Passage shown>
[Haskell-cafe] Factoring into type classes

Derek Elkins derek.a.elkins at gmail.com
Mon Jan 19 15:40:19 EST 2009


On Mon, 2009-01-19 at 21:18 +0100, Alberto G. Corona wrote:
> This is one of the shortcomings of haskell not to mention other
> programming languages. Mathemathicist would find it very annoying.
> 
> 
> Instead of 
> 
> 
> instance Monoid Integer where
>     mappend = (+)
>     mempty = 0
> 
> instance Monoid Integer where
>     mappend = (*)
>     mempty = 1
> 
> 
> which is not legal and the workaround
> 
> Num a => Monoid (Sum a)
> Num a => Monoid (Product a)
> 
> wich is cumbersome
> A mathematician  would say something like:
> instance Monoid Integer with operation + where
>     mappend = (+)
>     mempty = 0
> and
> 
> instance Monoid Integer with operation * where
> 
>     mappend = (*)
>     mempty = 1

Check out the OBJ family of languages, particularly OBJ3 and (I think)
Maude.

> 
> 
> But talking about shortcomings, personally I prefer to implement first
> a form of assertion that permits the checking of the  class properties
> automatically for each new instance. 
>  
> This is far more important in práctical terms.
> 
> 
> 
> 2009/1/19 Thomas DuBuisson <thomas.dubuisson at gmail.com>
>         2009/1/19 Luke Palmer <lrpalmer at gmail.com>:
>         
>         
>         > On Mon, Jan 19, 2009 at 3:58 AM, Patai Gergely
>         <patai_gergely at fastmail.fm>
>         > wrote:
>         >>
>         >> However, there are other type classes that are too general
>         to assign
>         >> such concrete uses to. For instance, if a data structure
>         can have more
>         >> than one meaningful (and useful) Functor or Monoid
>         instance,
>         >
>         > As a side curiosity, I would love to see an example of any
>         data structure
>         > which has more than one Functor instance.  Especially those
>         which have more
>         > than one useful functor instance.
>         > Luke
>         
>         
>         The recent, and great, blog post about moniods [1] discusses
>         the fact
>         that (Num a) could be one of several different monoids and how
>         that
>         was handled.

Try it>
Using the mailing list message on factoring into type classes, answer these short questions.
1. Which two languages does the reply suggest checking out from the OBJ family?
2. What value does mempty have in the instance where mappend = (*)?
3. Which data structures would Luke love to see an example of?

Exercise data>
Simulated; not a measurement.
{"formula": "Ag4InAl2", "space_group": "P3m1", "property": "optical response and colour of a metal", "method": {"name": "r²SCAN", "program": "dft", "known_error": "In our tests on 21 metals, its reflectance near 633 nm missed the measured one by 4 percentage points in the median, but by 19 to 28 in copper, TiN and AuAl₂, and in an earlier test by 38 in VN."}, "notes": ["The spectrum is that of independent particles, without local fields or spin–orbit coupling. The free electrons' damping isn't calculated, but taken as 0.1 eV. The transitions between bands are smeared by 0.1 eV, and their lifetimes, which would smooth peaks and dips, are left out.", "A reflectance is a flat surface's at normal incidence, and the colour is that of its mirror reflection in daylight. They and ε are means over polarisations. The film is free-standing and has that mean ε, and the sunlight is AM1.5G. The sphere is far smaller than the wavelength, and a value for a range is a mean over photon energy. The dip is the lowest clear local minimum from 390 to 750 nm, and its place is only rough.", "r²SCAN puts the filled d bands of Ag too high, so any transitions from them begin too low, in a true metal by some tenths of an eV.", "The lowest plasmon is taken as the first energy at which ε₁ rises through zero with an ε₂ under 2, or under 5 if that zero is sharp. The strongest peak of energy loss can lie far higher. Over 8 eV ε₁ often grazes zero, so the plasmon can be many eV wide, and another zero could have counted. Its energy hasn't been tested against measurement."], "structure": {"cell": {"a": 3.002, "c": 15.881}, "sites": [["Ag", "1a", 0, 0, 0], ["Ag", "1a", 0, 0, 0.2691], ["Ag", "1b", "1/3", "2/3", 0.4158], ["Ag", "1b", "1/3", "2/3", 0.7286], ["In", "1c", "2/3", "1/3", 0.571], ["Al", "1c", "2/3", "1/3", 0.1363], ["Al", "1c", "2/3", "1/3", 0.8632]], "relaxed_in": "r²SCAN", "starting_structure": "a calculated one from the Alexandria database"}, "values": {"unscreened_plasma_energy_of_free_electrons_eV": 6.46, "least_unscreened_plasma_energy_over_polarisations_eV": 5.77, "polarisation_of_plasmon_and_onset": "across c", "lowest_plasmon_eV": 10.07, "interband_onset_eV": null, "reflectance_percent": {"450 nm": 77, "550 nm": 76, "633 nm": 74, "650 nm": 74}, "permittivity_at_633_nm": {"ε1": -20, "ε2": 26}, "dip_in_reflectance": {"wavelength_nm": 740, "reflectance_percent": 72}, "interband_ε2": {"0.5 eV": 149, "0.75 eV": 67, "1 eV": 51, "1.25 eV": 36, "1.5 eV": 28, "2 eV": 25, "3 eV": 8.3, "5 eV": 2.9}, "plasmonic_quality_−ε1/ε2_at_633_nm": 0.76, "colour_CIELAB": {"L*": 90, "a*": -1, "b*": -1, "C*": 2}, "sunlight_absorbed_by_an_opaque_piece_percent": 22, "daylight_through_a_10_nm_film_percent": 16, "width_of_hyperbolic_range_eV": 0.0, "absorption_of_a_small_sphere_in_water_um2_per_um3": {"400 to 700 nm": 9.3, "700 to 1350 nm": 2.9}, "mean_interband_ε2_from_800_to_2500_nm": 58}, "ground_state": {"method": "r²SCAN", "program": "dft", "energy_above_hull_meV_per_atom": 63, "magnetic_order": "none"}, "notes_on_the_results": {"notes": ["The free electrons' plasma energy is 6.46 eV (6.8 across c and 5.8 along c). The plasmon is given for light polarised across c, where the crystal conducts best. With the transitions between bands, the lowest plasmon lies at 10.07 eV, where that polarisation's ε₁ rises through zero and ε₂, with the free electrons' part, is 1.3.", "For light polarised across c, the ε₂ of the transitions between bands is already over 1 at 0.3 eV, the lowest energy that is looked at, so no onset is given. A clear window, in which it stays under 1 just above the plasmon, is looked for only where the plasmon lies under 5 eV.", "At 633 nm, by axis, ε is −24 + 25i across c and −10 + 28i along c. Depending on the polarisation, it reflects 77% across c and 66% along c, a contrast of 11 points.", "The absorption of a small sphere of it in water has no strong, clear peak between 0.5 and 5 eV, but rises to 186 μm² per μm³ by 5 eV. The sphere's plasmon needs ε₁ near −3.5 and a small ε₂.", "The remaining notes are on the crystal's structure and ground state.", "The crystal's relaxation began in space group Cm with 7 atoms in the primitive cell, and ended within 0.03 Å of the higher symmetry of space group P3m1."]}, "run_times": {"this_property": ["r²SCAN single point with independent-particle optics (7 atoms, 480 k-points, 86 bands, k·p interpolation between the k-points): 2.5 min on 4 vCPUs (AMD EPYC)."]}}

Result of this exercise>
1. OBJ3 and (I think) Maude.
2. 1
3. Any data structure which has more than one Functor instance, especially those which have more than one useful functor instance.